→ **What you should do**: What is needed here is an exact transcription of the entries that follow.

Material for this task START

CaHF (calcium fluoride hydride) (P42/mmc) by r²SCAN+rVV10 -> volume 13.1 Å³/atom
AlNiSi (F-43m) by r2SCAN -> resistivity at 300 K of a square wire 8 nm wide in r2SCAN 15.1 μΩ cm
CuLa4Te8 (Pm) by r²SCAN+rVV10 -> formation energy -1.48 eV/atom
spinel cadmium aluminum oxide by r2SCAN -> formation energy -2.69 eV/atom [measured: formation enthalpy = -2.838 eV/atom (298 K, Kubaschewski's thermochemical tables)]
Na3DyCl6 (P21/c) by r²SCAN+rVV10 -> lowest optical vibration 18 cm⁻¹, highest vibration at Γ, with the longitudinal shift 301 cm⁻¹, frequency of Na in step with its own copies 150 cm⁻¹
cubic Laves phase Rh2Y by phonons alone in PBEsol, at 300 K -> mean free path of electrons at 300 K 6.8 nm
K3BeF5 (I4/mcm) by r²SCAN+rVV10 -> static dielectric constant 5.7
BeMo3Hf3As2 (P-62m) by r2SCAN -> spin polarisation of the current, negative for the minority spin 5 %, lowest plasma frequency of any direction 2.09 eV, highest plasma frequency of any direction 2.91 eV, resistivity times mean free path 17.8 10⁻¹⁶ Ω m², resistivity times mean free path, along the best axis 12.0 10⁻¹⁶ Ω m², resistivity times mean free path, along the worst axis 23.6 10⁻¹⁶ Ω m²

[Stillinger-Weber (force field)] Hg₅S₃Se₂ (I4̄m2, No. 119): C44 = 26.30 GPa, Voigt-Reuss-Hill Poisson ratio ν_VRH = 0.341, speed of sound (longitudinal, polycrystalline) = 3.367 km/s, shear sound speed (polycrystalline) = 1.655 km/s, elastic Debye temperature θ_D = 186.1 K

Material for this task END

→ **Solution**:
CaHF (calcium fluoride hydride) (P42/mmc) by r²SCAN+rVV10 -> volume 13.1 Å³/atom
AlNiSi (F-43m) by r2SCAN -> resistivity at 300 K of a square wire 8 nm wide in r2SCAN 15.1 μΩ cm
CuLa4Te8 (Pm) by r²SCAN+rVV10 -> formation energy -1.48 eV/atom
spinel cadmium aluminum oxide by r2SCAN -> formation energy -2.69 eV/atom [measured: formation enthalpy = -2.838 eV/atom (298 K, Kubaschewski's thermochemical tables)]
Na3DyCl6 (P21/c) by r²SCAN+rVV10 -> lowest optical vibration 18 cm⁻¹, highest vibration at Γ, with the longitudinal shift 301 cm⁻¹, frequency of Na in step with its own copies 150 cm⁻¹
cubic Laves phase Rh2Y by phonons alone in PBEsol, at 300 K -> mean free path of electrons at 300 K 6.8 nm
K3BeF5 (I4/mcm) by r²SCAN+rVV10 -> static dielectric constant 5.7
BeMo3Hf3As2 (P-62m) by r2SCAN -> spin polarisation of the current, negative for the minority spin 5 %, lowest plasma frequency of any direction 2.09 eV, highest plasma frequency of any direction 2.91 eV, resistivity times mean free path 17.8 10⁻¹⁶ Ω m², resistivity times mean free path, along the best axis 12.0 10⁻¹⁶ Ω m², resistivity times mean free path, along the worst axis 23.6 10⁻¹⁶ Ω m²

[Stillinger-Weber (force field)] Hg₅S₃Se₂ (I4̄m2, No. 119): C44 = 26.30 GPa, Voigt-Reuss-Hill Poisson ratio ν_VRH = 0.341, speed of sound (longitudinal, polycrystalline) = 3.367 km/s, shear sound speed (polycrystalline) = 1.655 km/s, elastic Debye temperature θ_D = 186.1 K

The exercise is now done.